**INSTRUCTIONS FOR THE TASK**: Exactly as they appear below, repeat the lines from the one with "Answer: surface energy 0.46 J/m²" through the one with "ordered Rb0.8K0.2F(1 0", and no others.
++++ EXERCISE INPUT
Within r2SCAN, hexagonal Sc6FeAs2 (P-62m, #189) is found to have an average volume per atom of 20 A^3/atom.
Within a hydrogen-like model (on r²SCAN+rVV10's band mass), interstitial Li (Li_i) in monoclinic Bi2Te3 (dibismuth tritelluride) (C2/m, #12) (remark: a hydrogen-like estimate) is found to have a defect donor level below the conduction band edge of 0.00 eV and a min(ET − EV, EC − ET) for the deepest defect level of 0.00 eV.
Au3InGa2Se6 (I-4) was studied in HSE06+D3, where its computed band-gap energy equals 0.2 eV.
monoclinic PbNi7Al16O32 (Cm, #8) was studied in r²SCAN+U, where its net magnetization equals 0.0 Bohr magnetons per atom.
cubic Fe3NiSi (P213, #198) was studied in r2SCAN, where its ΔE for the lowest-energy site swap of two unlike atoms equals 0.34 eV.
monoclinic Ti47In16Sn (Cm, #8) was studied in r2SCAN (remark: the magnetic order is undecided), where its maximum local moment m_max equals 1.03 Bohr magnetons, its μ0M equals 0.02 T and its Fermi-level spin polarization magnitude equals 4 %.
Within r2SCAN, the (113) surface of monoclinic Mg3NiGa3 (C2/m, #12) (spin-paired calculation) is found to have an E_surf of 0.9 J/m^2.
Within r2SCAN, clinopyroxene CaZnGe2O6 (C2/c, #15) is found to have an electronic contribution to the dielectric constant from r2SCAN of 3.48.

First-principles data

VSiC2 (P6_3mc, no. 186), -2.25% strain applied along the [1-100] axis
functional: DFT-r2SCAN
N(E) within ~0.2 eV of EF: 0.468 states/eV per atom
ΔE vs. the undeformed cell: 6.335 meV atom⁻¹
uniaxial stress σ (positive in tension): -8.179 GPa

MgGaP2C2 (Pmm2, no. 25)
functional: DFT-PBEsol
remark: doubtful
N(E) within ~0.2 eV of EF: 0.279 states/eV per atom

HfZrN (Cmmm, no. 65)
functional: DFT-PBEsol
N(E) within ~0.2 eV of EF: 0.468 states/eV per atom

NaFe2O3 (P-3m1, no. 164), +1.5% [1-100] uniaxial strain, lateral dimensions fixed
functional: DFT-PBE
remark: not the ground state; doubtful
N(E) within ~0.2 eV of EF: 0.353 states/eV per atom
spin polarization P close to the Fermi level: -98.18 %

PtNi3Al4 (Pm, no. 6)
functional: r2SCAN+rVV10
N(E) within ~0.2 eV of EF: 0.335 states/eV per atom

FeNiSbBr (P3m1, no. 156)
functional: LAK
remark: doubtful
N(E) within ~0.2 eV of EF: 0.969 states/eV per atom
average vF: 1.669 10⁵ m/s
spin polarization P close to the Fermi level: -56.38 %
maximum atom-resolved spin moment: 3.044 μ_B

FeTi2S2Se2 (C2/m, no. 12), pressure: 20 GPa
functional: DFT-PBEsol
N(E) within ~0.2 eV of EF: 0.414 states/eV per atom

ordered Sn0.4Si0.6 (Imm2, no. 44), in the Ge2Si3 lattice
functional: LAK
N(E) within ~0.2 eV of EF: 0.066 states/eV per atom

DFT results

According to hybrid DFT (HSE06), Ge substituting for Al (site 6 of 6) in Al2PSb [Cm] (1 in 18) has a calculated maximum gap around the Fermi energy of 1.123 eV and a calculated HOMO-LUMO gap of 0.000 eV.
At the hybrid DFT (HSE06) level, the Ba(Cs) defect in Br2 Cl4 Cs2 Mo1 [I4/mmm] (sublattice concentration 1/8) (remark: doubtful: the run may have ended in a false, metastable or unconverged electronic or spin state) shows a calculated maximum gap around the Fermi energy of 1.283 eV, a calculated HOMO-LUMO gap of 1.283 eV and a highest spin magnetic moment among all atomic sites of 1.933 Bohr magnetons.
At the r²SCAN+SOC level, the Sn(Ga) defect (5-fold site) in Ga3 K1 [F222] (sublattice concentration 1/18) (remark: doubtful: the k-points may have missed a band edge, or a crossing of bands) shows a calculated maximum gap around the Fermi energy of 0.245 eV.
According to optB88-vdW+U, the P(S) defect (site 5 of 5) in Cd3 S5 Zn2 [R3m] (with 20% phosphorus) has a calculated maximum gap around the Fermi energy of 0.633 eV and a calculated HOMO-LUMO gap of 0.000 eV.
Compound; Symmetry; Method; B0 [GPa]
Y3Ge8; Immm, #71; DFT-r2SCAN; 79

Simulation summary

| formula | symmetry | case | functional | remark | surface energy per unit area [J/m2] |
|---|---|---|---|---|---|
| ScTi₈O₆ | P3̄m1 | (0001) slab | r²SCAN | - | 1.31 |
| ZrTa₂C₂ | R3̄m | (0001) slab | r²SCAN | - | 3.01 |
| Fe₂Co₃Ga | P3̄m1 | (101̄2) slab | r²SCAN | - | 2.39 |
| Nb3RuPtB4 | Pmmn | (112) surface | PBEsol | - | 2.63 |
| Ca2GaNbO6 | P21/c | (010) surface | r²SCAN | - | 1.26 |
| Zr₂Si₃ | Pmmn | (110) slab | PBEsol | - | 1.80 |
| Ta₄FeSiB₂ | I4/mcm | (112) slab | r²SCAN | - | 3.24 |
| Ca₂₃PdSn₄O₃₂ | P2/m | (010) slab | r²SCAN | - | 0.78 |
| Zn₄Po₃Se | I4̄2m | (102) slab | r²SCAN | - | 0.26 |
| Ca₃SnO | R3̄m | (011̄8) slab | r²SCAN | - | 1.07 |
| MgSi₂O₅ | Pnna | (010) slab | r²SCAN | may be polar | 3.49 |
| Ti₄Ta₇WRe₃Al | Fm3̄m | (100) slab | PBEsol | - | 2.60 |
| ZrNbNi₆ | P6̄m2 | (101̄0) slab, spin polarization neglected | r²SCAN | - | 2.29 |
| Ba₃Ta₄O₁₂ | Im3̄m | (411) slab | r²SCAN | - | 1.23 |
| SrAl₂C₂ | P3̄m1 | (011̄1) slab | r²SCAN | - | 0.99 |
| Ca₃HfSnO₇ | Cc | (001) slab | r²SCAN | - | 1.38 |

DFT (r2SCAN) predicts that Li$_{2}$BaAl$_{2}$O$_{2}$N$_{2}$ (space group P4$_{2}$/m) has a density of 4.13 g/cm³ and a cohesive energy of 5.04 eV/atom.

DFT (r2SCAN) predicts that Nb$_{3}$Ni$_{4}$P$_{4}$S$_{4}$ (space group R3m) has a volume of 16.2 Å³ per atom.

hybrid DFT (HSE06) gives W$_{3}$MoS$_{8}$ (space group P$\bar{6}$m2) a calculated least direct gap of 1.87 eV and a calculated band gap with spin-orbit coupling of 1.28 eV. In experiments on Mo0.25W0.75S2 (alloy, P63/mmc), the band gap is 2.27 eV (1 layer, 300 K, scanning tunnelling spectroscopy) and the optical gap is 1.9 eV (1 layer, reflectance contrast at room temperature).

DFT (r2SCAN) predicts that Ca$_{5}$Al$_{2}$Si$_{2}$N$_{8}$ (space group Pbcn) has a magnetic moment of 0.00 μB per atom.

Computed values

1. Cd$_4$S$_3$Se (space group C2/m, No. 12), (010) face, thickness t = 3.9 Å: DFT (PBEsol) surface energy 0.48 J/m²
2. α-B (space group R-3m), Pt substituting for B (7-fold site), 1 in 48: PET-OMat-S (machine-learned potential) substitution energy 2.86 eV
3. Zr$_2$N$_2$Te (space group P6$_3$/mmc, No. 194): HSE06 hybrid DFT density of states within about 0.2 eV of the Fermi level 0.056 states/eV per atom
4. SrNi2F6 (space group P-31m), (11-20) surface, 5.2 Å film: HSE06 hybrid DFT largest spin moment on one atom 1.754 μB
5. Ca3Zn (space group Cmcm), neutral B interstitial, 24-atom cell, Ca-rich: AM05 (remark: doubtful: it includes the strain energy of another functional's geometry) formation energy 1.11 eV
6. Mg$_3$Y$_3$Cu$_2$Ga intermetallic (space group P-62m, No. 189), (10-10) face, thickness t = 19.3 Å: HSE06 hybrid DFT (remark: doubtful: it includes the strain energy of another functional's geometry) surface energy 1.25 J/m²
7. Pb$_4$Sn$_3$S$_5$Se$_2$ (space group Cm, No. 8), neutral Li interstitial defect (Li$_{\mathrm{i}}$), 42-atom simulation cell: HSE06 hybrid DFT calculated widest gap near the Fermi level 0.335 eV, calculated gap between filled and empty levels 0.000 eV
8. HfO$_2$ (hafnium oxide) (space group P4$_2$/nmc, No. 137), (101) face, thickness t = 8.8 Å: DFT (PBEsol) surface energy 1.23 J/m²
9. HfZr$_3$S$_4$Se$_4$ (space group P3, No. 143), Sb atom occupying a S lattice site (Sb$_{\mathrm{S}}$) (next to 1 Hf and 2 Zr), 1 out of 12: DD-RSH-CAM net spin moment of the cell 1 μB, largest spin moment on one atom 0.300 μB
10. BaZnAl$_2$ intermetallic (space group R-3m, No. 166): r2SCAN+D3(BJ)-ATM volume 25.8 Å³ per atom
11. Ti2NiAl (space group I4/mmm), neutral Al vacancy, 32-atom cell: DFT (PBEsol) (remark: doubtful: it relaxed to a cell whose proportions differ from the given one's by over 8%) density of states within about 0.4 eV of the Fermi level 1.079 states/eV per atom
12. MgAg$_2$Cu intermetallic (space group I-4m2, No. 119), neutral Mg-site vacancy (V$_{\mathrm{Mg}}$), 36-atom simulation cell: OFR2 density of states within about 0.4 eV of the Fermi level 0.303 states/eV per atom
13. YbCr$_2$Si$_2$ (ytterbium chromium silicide) (space group I4/mmm, No. 139), (100) face, thickness t = 7.4 Å: DFT-LDA (remark: doubtful; 4f moments left out) density of states within about 0.2 eV of the Fermi level 1.079 states/eV per atom, spin polarisation near the Fermi level 4.90 %, largest spin moment on one atom 1.046 μB
14. Ta3NbV (space group C2/m): OFR2 density of states within about 0.2 eV of the Fermi level 1.466 states/eV per atom
15. YScAgIn (space group F-43m), neutral Sc vacancy, 32-atom cell, from the pure elements: r2SCAN meta-GGA formation energy 1.84 eV
16. Sr$_2$Mn$_2$SnO$_8$ (strontium manganese tin oxide) (space group C2/m, No. 12), (110) face, thickness t = 5.2 Å: HSE06 hybrid DFT magnetic moment 0.46 μB per atom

Simulation summary

[M11] monoclinic PbLaAlS₄ in P2₁/m: calculated electronic band gap = 7.68 eV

DFT results

Compound  Symmetry  System  Method  Remark  Result
orthorhombic BCaGaO₄  Ccc2  self-trapped hole (STH)  DFT (r2SCAN)  -  E_ST 1.03 eV; trap level above the valence band edge 2.38 eV; structural distortion energy ΔE_dist 1.35 eV; hopping energy barrier E_hop 0.20 eV
monoclinic O₂Sc  C2/m  self-trapped hole (STH)  DFT (r2SCAN)  -  E_ST 0.62 eV; trap level above the valence band edge 1.65 eV; structural distortion energy ΔE_dist 1.03 eV; hopping energy barrier E_hop 0.20 eV
orthorhombic AsSbSe₃  Pnma  self-trapped hole (STH)  r²SCAN+rVV10  no self-trapped carrier was found  E_ST 0.00 eV
tetragonal AgMgSb  I-4c2  self-trapped hole (STH)  DFT (r2SCAN)  no self-trapped carrier was found  E_ST 0.00 eV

Calculated properties

1. cubic IrSn₂ (Fm3̄m), Bi atom occupying a Sn lattice site (Bi_Sn), on 1 of 16 sublattice sites: PET-OMAD-S (machine-learned potential) substitution energy 0.68 eV
2. monoclinic ordered Mg₀.₇₅Zn₀.₂₅O (Cm), Au atom occupying a Mg lattice site (Au_Mg) (site 1 of 3), on 1 of 12 sublattice sites: r²SCAN substitution energy 7.69 eV
3. monoclinic ordered Ga₀.₂Al₀.₈P₀.₄As₀.₆ (Cm), Ge atom occupying an Al lattice site (Ge_Al) (site 3 of 4), on 1 of 12 sublattice sites: PET-MAD-S 1.6+D3(BJ) (machine-learned potential) substitution energy 1.38 eV
4. trigonal CHf₆N (P3̄1c), Ti atom occupying a Hf lattice site (Ti_Hf), on 1 of 24 sublattice sites: PET-OMat-S (machine-learned potential) substitution energy 0.13 eV
5. Al3PAs2 (I-4m2), Zn substituting for Al (next to 2 As and 2 P), 1 in 15: r²SCAN substitution energy 1.62 eV
6. monoclinic GeIn₂O₇Si (Cm), Sc atom occupying an In lattice site (Sc_In), on 1 of 6 sublattice sites: SCAN+rVV10 (remark: doubtful: it includes the strain energy of another functional's geometry) substitution energy -5.24 eV
7. monoclinic ordered CuGaS₁.₅Te₀.₅ (C2), Pb atom occupying a Ga lattice site (Pb_Ga), on 1 of 8 sublattice sites: r²SCAN substitution energy 1.59 eV
8. tetragonal Ba₃LaO₁₂Ti₄ (P4/mmm), Hf atom occupying a Ba lattice site (Hf_Ba) (site 2 of 3), on 1 of 6 sublattice sites: PET-OMAD-S (machine-learned potential) substitution energy 1.89 eV
9. Fe2Si (P-3m1), Be substituting for Si, 1 in 12: GGA-PBEsol substitution energy 0.95 eV
10. hexagonal YGaO3 (P63cm), Cu substituting for Ga, 1 in 6: optPBE-vdW substitution energy 3.79 eV
11. tetragonal CuNiTi₄ (P4/mmm), Zn atom occupying a Ni lattice site (Zn_Ni), on 1 of 4 sublattice sites: GGA-PBEsol substitution energy 0.62 eV
12. Fr2PtCl6 (Fm-3m), Se substituting for Cl, 1 in 24: r²SCAN substitution energy 2.29 eV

At the mBJ level, Sr2SnTiO6 (Pmm2) (remark: doubtful) shows an electron effective mass of 1.50 m_0.

According to mBJ, PbAl2TiO6 (I-42m) (remark: doubtful) has an electron effective mass of 1.97 m_0.

According to rev-vdW-DF2, InBN₂ (Aem2, no. 39) has an electron effective mass of 0.48 m_0.

At the PBEsol+SOC level, Ga5AlP4As2 (Cm) (remark: doubtful) shows an electron effective mass of 0.33 m_0.

According to RPBE, Y2Al3BN6 (P3m1) has an electron effective mass of 0.26 m_0.

According to DFT-PBEsol, CsGaSeTe (Fmmm) has an electron effective mass of 0.38 m_0.

Experimentally, SnO2 (P42/mnm) has an electron mass of 0.3 m_e (density-of-states). According to TPSS, tin dioxide (P6₂22, no. 180) has an electron effective mass of 0.36 m_0.

At the LAK level, hafnium germanate (R-3m, no. 166) (fixed HfZrO₄ cell) shows an electron effective mass of 0.33 m_0.

According to DFT-PBE, tetragonal perovskite lead titanate (+1.5% uniaxial deformation along [001]) (remark: doubtful: it relaxed to a cell whose proportions differ from the given one's by over 8%) has an electron effective mass of 0.98 m_0.

At the DFT-PBEsol level, HfLi₈O₆ (R-3, no. 148) (remark: doubtful) shows an electron effective mass of 1.53 m_0.

At the DFT-PBE level, ordered Hf₀.₂₅Ti₀.₇₅O₂ (Pm, no. 6) (under biaxial strain of +2% in the (001) plane) shows an electron effective mass of 1.12 m_0.

According to DFT-PBEsol, GaSc₂N₃ (P3m1, no. 156) has an electron effective mass of 0.31 m_0.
Computed values

Task: estimate the r²SCAN result for HfO₄Ti (P2/c).
Answer: shear modulus 67.6 GPa and Young's modulus 179 GPa

Task: estimate the r2SCAN+rVV10 result for Cu₂S₂SeSn(001) (Cmc2₁).
Answer: surface energy 0.46 J/m²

Calculated properties

compound  symmetry  system  method  remark  result
Sr6ZrO8 (strontium zirconium oxide)  No. 225  -  DFT-HSE06  -  computed energy band gap 5.27 eV
ordered Rb0.8K0.2F(1 0 0) slab  No. 139  slab thickness = 5.9 Å  HISS+SOC  -  computed minimum direct energy gap 6.656 eV
CaMn2Bi2 intermetallic  No. 11  (0 1 0) surface, slab thickness = 6.1 Å  DFT-r2SCAN  not the ground state  magnetic moment per atom 1.55 μ_B/atom
Ti5Al2N3 (titanium aluminum nitride)  No. 166  hafnium at the titanium position (HfTi) (site 2 of 3), on 1 of 20 sublattice sites  MS1  doubtful: it includes the strain energy of another functional's geometry  substitution energy E_sub 0.38 eV
ordered Ga0.5Al0.5P0.5Sb0.5  No. 115  neutral phosphorus antisite on the gallium site (PGa), cell size N_atoms = 32  PBEsol+D3(BJ)  -  net magnetic moment of the simulation cell (spin only) 0.026 μ_B; maximum site-projected spin moment 0.003 μ_B
4H(b)-TaSe2  -  palladium at the tantalum position (PdTa) (site 2 of 2), on 1 of 12 sublattice sites  HSE06+D3(BJ)  -  DOS near EF (about ±0.4 eV) 0.464 states/eV per atom
Pd2Si (palladium silicide)  No. 157  tin at the silicon position (SnSi) (site 2 of 2), on 1 of 9 sublattice sites  MS1  -  DOS near EF (about ±0.4 eV) 0.202 states/eV per atom
Ti2NiPd3Si2Ge2  No. 5  -  DFT-r2SCAN  -  ΔEf -0.47 eV atom⁻¹
K2TiBr4I2  No. 12  -  DFT-PBEsol  -  transverse sound velocity vt of the polycrystalline aggregate 0.940 km s⁻¹; Debye temperature (elastic) 98.11 K
W2B (tungsten boride)  No. 140  (1 0 1) surface, slab thickness = 5.4 Å  DFT-r2SCAN  -  nearest-neighbor distance averaged over all atoms 2.295 Å; film thickness measured between the outermost atomic centers 3.815 Å; minimum nearest-neighbour distance 2.277 Å
CdHg2SSe2(1 0 0) slab  No. 36  slab thickness = 12.8 Å  DFT-HSE06  -  valence band maximum below the vacuum level 6.16 eV
ordered Sn0.5Ge0.5Pb3Se4  No. 8  -  r2SCAN+rVV10  -  computed energy band gap 0.33 eV
KLiZnO2 (potassium lithium zinc oxide)  No. 12  (1 1 0) surface, slab thickness = 9.4 Å  DFT-r2SCAN  -  valence band maximum below the vacuum level 3.85 eV
Ti3Pt intermetallic  No. 223  molybdenum at the titanium position (MoTi), on 1 of 24 sublattice sites  DFT-r2SCAN  -  DOS near EF (about ±0.4 eV) 1.082 states/eV per atom
Cu2CdSnTe4 (copper cadmium tin telluride)  No. 121  palladium at the cadmium position (PdCd), on 1 of 4 sublattice sites  DFT-r2SCAN  -  computed energy separation between the highest filled and lowest empty states 0.000 eV
ordered Na0.25Li0.75O  No. 12  -  BLYP+D3  doubtful: it includes the strain energy of another functional's geometry  ΔEf -1.73 eV atom⁻¹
Simulation summary

Mn4VPtC2 in Immm, No. 71 by HSE06 (remark: doubtful: the cell and its end members may not have kept one structure) → mixing energy relative to V5PtC2 and Mn5PtC2 in the Immm structure 811.4 meV atom⁻¹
First-principles data

matlockite-type BaHCl by DFT (r2SCAN) -> lattice thermal conductivity along the a axis at 300 K from the Boltzmann transport equation with r2SCAN 4.12 W/m·K, lattice contribution to the thermal conductivity along b at 300 K (Boltzmann transport, r2SCAN meta-GGA) 4.12 W/m·K, lattice thermal conductivity κL in the c direction at 300 K from the phonon BTE with the r2SCAN functional 2.52 W/m·K, cutoff MFP giving half of the total lattice thermal conductivity at 300 K by the BTE with the r2SCAN meta-GGA 16.3 nm, average lattice thermal conductivity κL at 300 K without isotope scattering (Boltzmann transport equation, r2SCAN) 3.62 W/m·K, Γ_4ph/Γ_total of heat-carrying phonons at 300 K (r2SCAN, BTE) 10.6 %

Calculated properties

compound; system; functional; remark; result
step in which adsorbed MoO2(CH3)Br and adsorbed H react to give adsorbed MoO2Br and adsorbed CH4 on Mo(321); -; harmonic transition-state theory on RPBE//rev-vdW-DF2; only an estimate, as no saddle converged; "log10 of the forward rate constant in s⁻¹ (200 °C, per site at unit coverages) -1.9; log10 of the forward rate constant in s⁻¹ (300 °C, per site at unit coverages) 0.7; log10 of the forward rate constant in s⁻¹ (400 °C, per site at unit coverages) 2.5; log10 of the backward rate constant in s⁻¹ (300 °C, per site at unit coverages) -0.6"
CO2* → CO* + O* on Ru(0001) with 11.8 × 10¹⁴ O atoms/cm² present beforehand; in-plane cell area 1.02 nm²; harmonic transition-state theory on rev-vdW-DF2; this method missed its lab check on clean surfaces' barriers; "log10 of the forward rate constant in s⁻¹ (200 °C) -3.1; log10 of the forward rate constant in s⁻¹ (300 °C) -0.6; log10 of the forward rate constant in s⁻¹ (400 °C) 1.1; log10 of the backward rate constant in s⁻¹ (300 °C, per site at unit coverages) -0.1; log10 of the reaction probability per collision from the gas (300 °C, if the layer doesn't block it) -13.0"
++++++++
**RESULT FOR THIS TASK**:
Answer: surface energy 0.46 J/m²

Calculated properties

compound  symmetry  system  method  remark  result
Sr6ZrO8 (strontium zirconium oxide)  No. 225  -  DFT-HSE06  -  computed energy band gap 5.27 eV
ordered Rb0.8K0.2F(1 0 0) slab  No. 139  slab thickness = 5.9 Å  HISS+SOC  -  computed minimum direct energy gap 6.656 eV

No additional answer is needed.